While critics and environmental activists are unhappy, the oil and natural gas industry is celebrating long-awaited changes in New Mexico’s rules for disposal of drilling waste known as the “pit rule.”

Fighting for changes to tougher requirements imposed by a previous governor, the New Mexico Oil/Gas Association (NMOGA) hailed revisions made earlier this month, which include multi-well fluid pits that more effectively handle the use and reuse of water for hydraulic fracturing.

The New Mexico Oil and Gas Conservation Commission (OGCC) carried through on a campaign promise by Gov. Susana Martinez to revise the requirements to be more along industry lines, finalizing changes last Thursday that had been endorsed by NMOGA and other industry groups.
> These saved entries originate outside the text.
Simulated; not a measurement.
{"formula": "SrPdNpSe3", "space_group": "P2_1/m", "property": "Bader charges", "method": {"name": "r²SCAN+rVV10, with Bader's analysis of the density", "program": "our DFT code", "known_error": "In our tests on over 100 crystals, our DFT code's and VASP's mean charges of an element differed by 0.01 e in the median, and by about 0.3 e at most, in perchlorates, where our DFT code's match a calculation with all the electrons."}, "notes": ["Sites are numbered by element in the order of the structure's list, and are given only where an element's atoms differ by 0.05 e or more.", "A Bader charge is not an oxidation state: in a salt it's usually smaller, and in an alloy it also counts how the atoms share the space.", "Our own script averages the atoms' charges, and gives any maximum of the density on a bond between two like atoms of a non-metal or metalloid to those atoms.", "Electrons between the atoms, as in an electride, count as an atom's unless the density has a maximum there.", "The values leave out spin–orbit coupling.", "The remaining notes are on the crystal's structure and ground state.", "A partly filled 5f shell has several states in r²SCAN, and a calculation can end in one that is up to 0.1 eV per atom above the lowest, with another gap and another ranking of the magnetic orders. In our tests, r²SCAN's volumes for metals with moments on uranium, plutonium or americium ran from 6% too small to 15% too large.", "The ground state's moments on neptunium are the spins alone, without the orbital moments that spin–orbit coupling brings. The real moments on neptunium, and their order, may be quite different, and in many such metals they vanish.", "DFT can miss strong correlation in the 5f bands of neptunium, so the real states at the Fermi level may be quite different.", "r²SCAN+rVV10 can give a metal moments that are too large, or that the real one lacks, and can choose the wrong order."], "caution": "The crystal's structure or ground state is in some doubt; see the notes after the results.", "structure": {"cell": {"a": 8.496, "b": 4.141, "c": 9.16, "beta": 105.83}, "sites": [["Sr", "2e", 0.193, 0.25, 0.2343], ["Pd", "2e", 0.1016, 0.25, 0.5549], ["Np", "2e", 0.6838, 0.25, 0.1739], ["Se", "2e", 0.0952, 0.25, 0.8634], ["Se", "2e", 0.5633, 0.25, 0.8414], ["Se", "2e", 0.7502, 0.25, 0.489]], "relaxed_in": "r²SCAN+rVV10", "starting_structure": "a calculated one from the Alexandria database"}, "values": {"mean_charges_e": {"Sr": 1.51, "Pd": -0.12, "Np": 1.8, "Se": -1.06}, "charges_of_unlike_sites_e": {"Se1": -1.2, "Se2": -1.23, "Se3": -0.75}, "mean_basin_volumes_Å3": {"Sr": 19.2, "Pd": 19.4, "Np": 20.6, "Se": 31.9}}, "ground_state": {"method": "r²SCAN+rVV10", "program": "our DFT code", "energy_above_hull_meV_per_atom": 42, "magnetic_order": "ferromagnetic", "kind_of_order_is_decided_in_this_method": false}, "notes_on_the_results": {"notes": ["The remaining notes are on the crystal's structure and ground state.", "The magnetic order is undecided, since an order that lay near or below parallel spins in rougher runs has no final run on this structure.", "A distortion to a lower symmetry strains the crystal by up to 0.3% and shifts atoms by up to 0.01 Å, which is averaged out in the structure that is given."]}, "run_times": {"this_property": ["Our DFT code, r²SCAN+rVV10 single point with Bader charges, with its SCF unconverged (24 atoms, 150 k-points, spin-polarised): 12 min on 16 vCPUs (AMD EPYC).", "Our DFT code, r²SCAN+rVV10 single point with Bader charges (24 atoms, 150 k-points, spin-polarised): 26 min on 32 vCPUs (Intel Xeon).", "Together these used 17 vCPU-hours."]}}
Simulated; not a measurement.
{"formula": "LaRuGeO", "space_group": "P4/nmm", "property": "Mössbauer parameters", "of": {"nucleus": "99Ru"}, "method": {"name": "r²SCAN+rVV10", "program": "dft", "known_error": "In our tests its isomer shifts missed 11 measured ones by 0.06 mm/s on average, of a range of 1.9."}, "notes": ["The parameters are for atoms at rest. Velocities are for the γ ray of 89.4 keV. The coupling is eQVzz, for the excited level's tabulated quadrupole moment Q of +231 mb (Stone, IAEA, INDC(NDS)-0833, 2021).", "The isomer shift is against Ru metal, from the density at the nucleus by a straight line that is fitted to the measured shifts of 11 sites. Four of those are complex ions, which we calculated in salts of our own choice. We haven't compared this nucleus's calculated couplings with measured ones."], "structure": {"origin_choice": 2, "cell": {"a": 4.241, "c": 8.158}, "sites": [["La", "2c", 0.25, 0.25, 0.3602], ["Ru", "2a", 0.75, 0.25, 0], ["Ge", "2c", 0.25, 0.25, 0.8652], ["O", "2b", 0.75, 0.25, 0.5]], "relaxed_in": "r²SCAN+rVV10", "starting_structure": "a calculated one from the Alexandria database"}, "values": {"sites": {"Ru": {"isomer_shift_mm_per_s": -0.5, "quadrupole_coupling_mm_per_s": 0.66, "Vzz_1e21_V_per_m2": 8.57, "asymmetry": 0, "Vzz_axis": "along c"}}}, "ground_state": {"method": "r²SCAN+rVV10", "program": "dft", "energy_above_hull_meV_per_atom": 59, "magnetic_order": "none"}, "notes_on_the_results": {"notes": ["By Löwdin's projections, Ru's d orbitals hold 7.52 electrons, and dxy + dx²−y² − (dxz + dyz)/2 − dz² is −0.14, with z along the axis of Vzz. These counts move charge from anions to cations, so they compare only between sites with like neighbours, and to about 0.03 electron. A positive imbalance makes Vzz more positive, but uneven p orbitals, which aren't counted, often outweigh it."]}, "run_times": {"this_property": ["r²SCAN+rVV10 single point with electric field gradients, 2 runs (8 atoms): 10 s (1,280 k-points) and 18 s (2,700 k-points) on 16 vCPUs (AMD EPYC).", "r²SCAN+rVV10 single point (8 atoms, 576 k-points): 25 s on 4 vCPUs (AMD EPYC).", "Together these used 9.1 vCPU-minutes."]}}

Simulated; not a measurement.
{"formula": "Rb3Na(BO3)2", "space_group": "P-3m1", "property": "electric field gradients and quadrupole couplings", "method": {"name": "r²SCAN", "program": "dft", "known_error": "In our tests on 74 crystals, none a known magnet or with a U, 83 quadrupole couplings lay typically 10% from the measured ones, but small ones can be far off, and in four salts with nearly degenerate d orbitals Fe's Mössbauer splittings were mostly 1.6 to 3 times too large."}, "notes": ["The gradients are for atoms at rest. Vzz is the tensor's principal value of largest size. A coupling is the size of eQVzz/h, for the isotope's tabulated quadrupole moment Q (Stone, IAEA, INDC(NDS)-0833, 2021). A site's number counts its element's sites in the structure's order.", "The gradients are those of the magnetic state, whose order, uneven filling of the orbitals or slight distortion can give a site a gradient or an asymmetry that the structure's symmetry forbids. Where it makes a site's atoms differ, the largest is given. An NQR line leaves out the hyperfine field of that order, which would split it.", "The remaining notes are on the crystal's structure and ground state.", "r²SCAN can choose the wrong magnetic order, or give one to a crystal that really has none."], "caution": "Some of these results are doubtful; see the notes after them.", "structure": {"cell": {"a": 5.871, "c": 6.963}, "sites": [["Rb", "1a", 0, 0, 0], ["Rb", "2d", "1/3", "2/3", 0.288], ["Na", "1b", 0, 0, 0.5], ["B", "2d", "1/3", "2/3", 0.7156], ["O", "6i", 0.1995, 0.8005, 0.712]], "relaxed_in": "r²SCAN", "starting_structure": "a calculated one from the Alexandria database"}, "values": {"sites": {"Rb1": {"Vzz_1e21_V_per_m2": -6.45, "asymmetry": 0.0, "isotope": "87Rb", "quadrupole_coupling_size_MHz": 20.8, "highest_NQR_line_MHz": 10.4}, "Rb2": {"Vzz_1e21_V_per_m2": 8.89, "asymmetry": 0.01, "isotope": "87Rb", "quadrupole_coupling_size_MHz": 28.7, "highest_NQR_line_MHz": 14.4}, "Na": {"Vzz_1e21_V_per_m2": 0.26, "asymmetry": 0.01, "isotope": "23Na", "quadrupole_coupling_size_MHz": 0.653, "highest_NQR_line_MHz": 0.326}, "B": {"Vzz_1e21_V_per_m2": 2.66, "asymmetry": 0.0, "Vzz_axis": "along c", "isotope": "11B", "quadrupole_coupling_size_MHz": 2.61, "highest_NQR_line_MHz": 1.3}, "O": {"Vzz_1e21_V_per_m2": 4.85, "asymmetry": 0.94, "isotope": "17O", "quadrupole_coupling_size_MHz": 3.0, "highest_NQR_line_MHz": 0.802}}}, "ground_state": {"method": "r²SCAN", "program": "dft", "energy_above_hull_meV_per_atom": 74, "magnetic_order": "antiferromagnetic"}, "notes_on_the_results": {"notes": ["By Löwdin's projections, B's p orbital along the axis of Vzz holds 0.61 electrons, and the two across it 0.64 each on average. These counts move charge from anions to cations, so they compare only between sites with like neighbours, and to about 0.03 electron. In our tests an imbalance of under 0.2 electron followed the gradient poorly.", "Where the asymmetry is near 1, Vzz's sign and axis say little.", "The remaining notes are on the crystal's structure and ground state.", "Where a spin is spread over several atoms, as here, the gap in r²SCAN was typically about half of HSE06's in our tests."]}, "run_times": {"this_property": ["r²SCAN single point with electric field gradients (24 atoms, 144 k-points, spin-polarised): 60 s on 16 vCPUs (Intel Xeon).", "r²SCAN single point (24 atoms, 144 k-points, spin-polarised): 89 s on 16 vCPUs (Intel Xeon).", "Together these used 40 vCPU-minutes."]}}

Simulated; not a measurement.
{"formula": "LaRu2Ge2", "space_group": "I4/mmm", "property": "surface energy and work function", "of": {"face": "(0 0 1)", "termination": "half a plane of La, with Ge at 1.39 Å beneath it as cut"}, "method": {"name": "r²SCAN on a slab", "program": "dft", "known_error": "In our r²SCAN tests, work functions were 0.2 eV too low on average and up to 0.7 (37 faces of 16 crystals), and five elements' mean surface energies within 21% of measurement; compounds' are untested."}, "notes": ["The surface stress is rough: in our test on one face of a metal, it went from 0.8 to 1.9 N/m with the mesh and the thickness.", "The cut leaves half of one plane on each side, and a face that ends in a whole plane can have very different values.", "The cut breaks 21.5 La–Ge (3.35 Å), 21.5 La–Ru (3.33 Å) and 5.4 Ge–Ge (2.79 Å) bonds per nm², for the two new faces together.", "The slab is bare and stoichiometric. A learned potential (PET-OMat) chose its cut and starting positions, from which r²SCAN relaxed it. A reconstruction may have been missed, and no other thickness was tried."], "structure": {"cell": {"a": 4.309, "c": 10.135}, "sites": [["La", "2a", 0, 0, 0], ["Ru", "4d", 0, 0.5, 0.25], ["Ge", "4e", 0, 0, 0.3625]], "relaxed_in": "r²SCAN", "starting_structure": "a calculated one from the Materials Project", "slab": {"atoms": 30, "thickness_A": 15.2, "surface_cell": {"a": 6.09, "b": 6.09, "gamma": 90.0}}}, "values": {"surface_energy_J_per_m2": 1.15, "work_function_eV": 2.25, "tensile_surface_stress_averaged_over_directions_N_per_m": 0.4, "outer_atoms_move_out_from_slab_middle_A": {"La": -0.48}}, "ground_state": {"method": "r²SCAN", "program": "dft", "energy_above_hull_meV_per_atom": 0, "magnetic_order": "none"}, "notes_on_the_results": {"notes": ["Another cut of this face gives 1.28 J/m², as the mean of its two sides."]}, "run_times": {"this_property": ["The learned potential PET-OMat, first guess at the structure, which DFT may not use (5 atoms): 7 s on 4 vCPUs (AMD EPYC).", "The learned potential PET-OMat, screening and relaxations of candidate slabs, 3 runs (at most 112 atoms): from 34 s (1 face) to 1.9 min (12 faces) on 16 vCPUs (AMD EPYC), summing to 3.2 min.", "r²SCAN relaxation in a fixed cell (15 atoms, 81 k-points, cell with vacuum, 5 steps): 60 s on 4 vCPUs (Intel Xeon Platinum 8488C).", "r²SCAN relaxation in a fixed cell, 4 runs (cell with vacuum): from 30 s (30 atoms, 36 k-points, 5 steps) to 79 s (40 atoms, 36 k-points, 6 steps) on 16 vCPUs (AMD EPYC), summing to 3.5 min.", "r²SCAN single point, 6 runs: from 14 s (5 atoms, 13×13×13 k-mesh) to 74 s (30 atoms, 81 k-points, cell with vacuum) on 4 vCPUs, summing to 5.2 min.", "r²SCAN single point, 4 runs: from 21 s (20 atoms, 169 k-points, cell with vacuum) to 55 s (40 atoms, 65 k-points, cell with vacuum) on 16 vCPUs (AMD EPYC), summing to 2.5 min.", "Together these used 2.9 vCPU-hours.", "These runs were for 5 cuts of its faces together."]}}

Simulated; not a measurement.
{"formula": "HfZr3Ag2", "space_group": "P4mm", "property": "plasma frequency and Fermi velocity", "method": {"name": "r²SCAN", "program": "The DFT code and BoltzTraP2 26.3.1", "known_error": "In our tests on 28 metals, its plasma frequencies missed the measured ones by 13% in the median and were mostly too high, most of all in the magnets Fe and FeSn, at 1.7 and 2.6 times the measured."}, "notes": ["BoltzTraP2 interpolated the bands from 396 irreducible k-points. The sums over the Fermi surface are at 300 K, without spin–orbit coupling. The plasma frequency is Drude's, unscreened. All electrons are taken to have one mean free path λ, which isn't calculated. Correlations that make electrons heavier are left out."], "structure": {"cell": {"a": 3.251, "c": 11.978}, "sites": [["Hf", "1a", 0, 0, 0], ["Zr", "1a", 0, 0, 0.3237], ["Zr", "1b", 0.5, 0.5, 0.4997], ["Zr", "1b", 0.5, 0.5, 0.8285], ["Ag", "1a", 0, 0, 0.6635], ["Ag", "1b", 0.5, 0.5, 0.1566]], "relaxed_in": "r²SCAN", "starting_structure": "a guess, made by putting other elements into another crystal's structure, and relaxing or resizing it with learned potentials"}, "values": {"plasma_frequency_eV": 3.54, "rms_fermi_velocity_1e5_m_per_s": 4.66, "resistivity_times_mean_free_path_1e-16_ohm_m2": 19.6, "lowest_plasma_frequency_eV": 3.51, "highest_plasma_frequency_eV": 3.6, "resistivity_times_mean_free_path_along_best_axis_1e-16_ohm_m2": 19.4, "resistivity_times_mean_free_path_along_worst_axis_1e-16_ohm_m2": 19.9}, "ground_state": {"method": "r²SCAN", "program": "dft", "energy_above_hull_meV_per_atom": 0, "magnetic_order": "none"}, "notes_on_the_results": {"notes": ["The plasma frequency is 3.51 eV in the ab plane and 3.60 along c, with a root mean square of 3.54. On their own k-mesh, these sums have 0.47 states per eV and atom at the Fermi level.", "The resistivity times λ is 19.4 × 10⁻¹⁶ Ω m² in the ab plane and 19.9 along c, with a harmonic mean of 19.6."]}, "run_times": {"this_property": ["r²SCAN single point with band energies, 2 runs (6 atoms, 392 k-points): 22 s (bands at 72 k-points) and 30 s (bands at 164 k-points) on 4 vCPUs (AMD EPYC).", "r²SCAN single point with band energies, 3 runs (6 atoms, 392 k-points): from 15 s to 18 s (both of those: bands at 320 k-points) on 16 vCPUs (AMD EPYC), summing to 49 s.", "BoltzTraP2, band interpolation and Boltzmann transport, 3 runs (6 atoms): from 4 s (5 bands, 72 irreducible k-points) to 5 s (5 bands, 396 irreducible k-points) on 4 vCPUs (Intel Xeon), summing to 13 s.", "Together these used 17 vCPU-minutes."]}}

The issue has been simmering since Martinez won the statehouse following Gov. Bill Richardson’s retirement. Richardson’s administration in 2008 had stiffened the rules, causing a lot of pushback from industry. In January 2013 the OGCC resumed hearings, but alienated environmental groups by refusing to take additional testimony in the case.

“The OGCC was extremely thorough in its analysis of the evidence presented by all parties in developing the new pit rule,” said Steve Henke, NMOGA president, on the group’s website, noting the process took 18 months since the industry proposed changes to the three-member state commission. “Due to the extremely technical nature of the rule, the industry is now analyzing the rule in its final form to determine what impact the changes will have on operating methods.”

The new rule as outlined by the OGCC added definitions and clarified parts of the 2009 pit rule, and there are also provisions in the new rule that “govern a type of pit that previously was unrecognized by the state rule: the multi-well fluid management pit,” the document said. “The pit rule is a regulatory system that addresses permitting, siting, closure methods, operation, design and construction, reclamation, re-vegetation and constituent level standards.”

Henke characterized the changes as including the multi-well fluid pits “to more effectively handle the use and reuse of water for hydraulic fracturing, allowing for burial of drilling cuttings onsite when the distance to groundwater is sufficient and the composition of cuttings is environmentally benign.” It also will allow the use of lined drilling reserve pits “in certain specific circumstances,” he said.

There are a number of what the industry considers “highly technical testing methods” called for in the new regulation that Henke said will have to be analyzed by an industry team in the coming weeks and months. In response to environmental critics, he said that expert witnesses in the testimony leading up to the new regulations confirmed that environmental, groundwater and human health protections have been “painstakingly addressed” by the OGCC.

The industry association pushed for the changes while the state’s Environmental Law Center opposed the industry proposals (see Shale Daily, Jan. 13, 2012).

Critics contend that the proposed changes by the association would eliminate almost all references in the state rules to closed-loop systems, which the oil/gas industry claims are expensive; the environmental groups counter that there is no hard data to back up that contention. There is also concern about changes in how low-chloride waste is handled and a provision allowing operators to make “reasonable estimates” about groundwater wells when specific information is lacking.

Nevertheless, the final changes included a state objective for a pit rule as being the regulation of “pits, closed-loop systems and below-grade tanks and sumps used in connection with oil/gas operations for the protection of fresh water, public health and the environment.”